A collaboration between the Critical Poetics Research Group at Nottingham Trent University and Nottingham Contemporary, this series of talks and readings investigates poetic ecologies in the Anthropocene. Exploring ideas from weeds and water to eco-trauma and deep time, and featuring some of the most important international creative-critical voices working today, the talks and readings aim to open up new conversations about entanglement, coexistence, resilience and sustainability.

A recording of this event will be made available to view after the live stream.

Sumita Chakraborty is a poet and a scholar. She is the author of the poetry collection Arrow (Alice James Books (U.S.)/Carcanet Press (U.K.), 2020), which received coverage in the New York Times, NPR, and the Guardian. Her poetry has appeared in POETRY, The American Poetry Review, the Academy of American Poets’ Poem-a-Day, PN Review, Stand, and elsewhere.
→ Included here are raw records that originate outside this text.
When rhombohedral Cs3AuTe2 (R-3c, no. 167) is calculated with r2SCAN+rVV10, the pressure derivative of the average refractive index (dn/dP) is 55.88 10⁻³ per GPa, the maximum M2 (longitudinal acoustic mode) is 284.2 10⁻¹⁵ s³/kg and the maximum n⁷p²/(ρv) for Brillouin scattering is 851.9 10⁻⁹ m² s/kg.
When BaZnAsH (P4/nmm) is calculated with DFT-r2SCAN, the formation enthalpy is -0.79 eV/atom.
We ran r2SCAN+rVV10 on hexagonal K2Si2O5 (P63, no. 173) and found that its calculated minimum direct band gap is 4.84 eV.
We ran AMSET (r2SCAN's bands fitted to HSE06's, with spin-orbit coupling) on delafossite CuScO2 (R-3m, no. 166) (temperature: 300, bands: hse06, carriers: holes, doping: 19) and found that its polar optical phonon (POP) fraction of intrinsic hole scattering at 300 K is 81 %, its hole POP scattering rate at 300 K (undoped crystal) is 48.4 per ps, its p-type conductivity at p = 10¹⁹ cm⁻³ and 300 K (AMSET) is 11 S/cm and its Seebeck coefficient calculated with AMSET at 300 K and a hole concentration of 10¹⁹ cm⁻³ is 548 uV/K.
We ran DFT-HSE06 on monoclinic CrSb2S4I (C2/m, no. 12) and found that its calculated minimum direct band gap is 1.55 eV.
When monoclinic AlSeCl (P21/m, no. 11) is calculated with DD-r2SCANH with spin-orbit coupling, the calculated bandgap energy is 5.29 eV.
When tetragonal NaBaP (P4/nmm, no. 129) is calculated with DFT-r2SCAN, the high-frequency dielectric constant ε∞ is 7.71.
We ran DFT-r2SCAN on tetragonal YNi2Si2 (I4/mmm, no. 139) and found that its bulk resistivity at room temperature is 16.7 uOhm cm.
We ran DFT-r2SCAN on tetragonal Li2PtSi (P4/nmm, no. 129) and found that its D_calc is 7.25 g/cm³, its formation energy ΔEcp relative to the most competing phases is 147 meV per atom, its cohesion energy is 3.95 eV/atom and its D(EF) is 0.31 per eV per atom.
We ran r2SCAN's bands with HSE06's correction to the gap (with spin-orbit coupling) on rhombohedral ThMgH6 (R-3m, no. 166) (temperature: 600, doping: 21) and found that its calculated CBM − VBM energy difference with spin-orbit interaction (negative for overlap) is 3.36 eV.
We ran DFT-r2SCAN on orthorhombic Mg2PdPt4Zn3 (Pmmm, no. 47) and found that its formation enthalpy is -0.74 eV/atom.
When rhombohedral Sr2Hg2Te (R-3m, no. 166) is calculated with r2SCAN+rVV10, from the Fermi surface, the mean intraband plasma frequency is 2.98 eV.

Her scholarship has appeared in Cultural Critique, Interdisciplinary Studies in Literature and the Environment, Modernism/modernity, College Literature, and elsewhere. She has received a Ruth Lilly and Dorothy Sargent Rosenberg Fellowship from the Poetry Foundation, been shortlisted for a Forward Prize for Best Single Poem by the Forward Arts Foundation, and will be a 2022 Kundiman Fellow. She is also at work on a scholarly book that is under advance contract with the University of Minnesota Press titled Grave Dangers: Poetics and the Ethics of Death in the Anthropocene. After three years at the University of Michigan as the Helen Zell Visiting Professor in Poetry, she will join the faculty at North Carolina State University as an Assistant Professor of English and Creative Writing in the fall.

Karen McCarthy Woolf was born in London to English and Jamaican parents and is the author of two poetry collections and the editor of six literary anthologies. Shortlisted for the Forward Felix Dennis and Jerwood prizes for bst first collection, her début Ân Aviary of Small Birds tells the story of losing a son in childbirth and was an Observer Book of the Year. Her latest, Seasonal Disturbances, explores gentrification, the city and the sacred and was a winner in the inaugural Laurel Prize for ecological poetry.

In 2019 she moved to Los Angeles as a Fulbright Postdoctoral Scholar and Writer in Residence at the Promise Institute for Human Rights at UCLA exploring the relationship between poetry, law and the impacts of capitalism on black, brown and indigenous bodies. Published everywhere from Granta to the Financial Times her writing has been translated into Spanish, Dutch, Italian, Turkish and Swedish. Karen also writes for radio: recent highlights include a multi-authored version of Virginia Woolf’s Orlando which was nominated for a BBC Audio Award and a reversioning of Homer’s Book of the Dead for BBC Radio Four’s Book of the Week.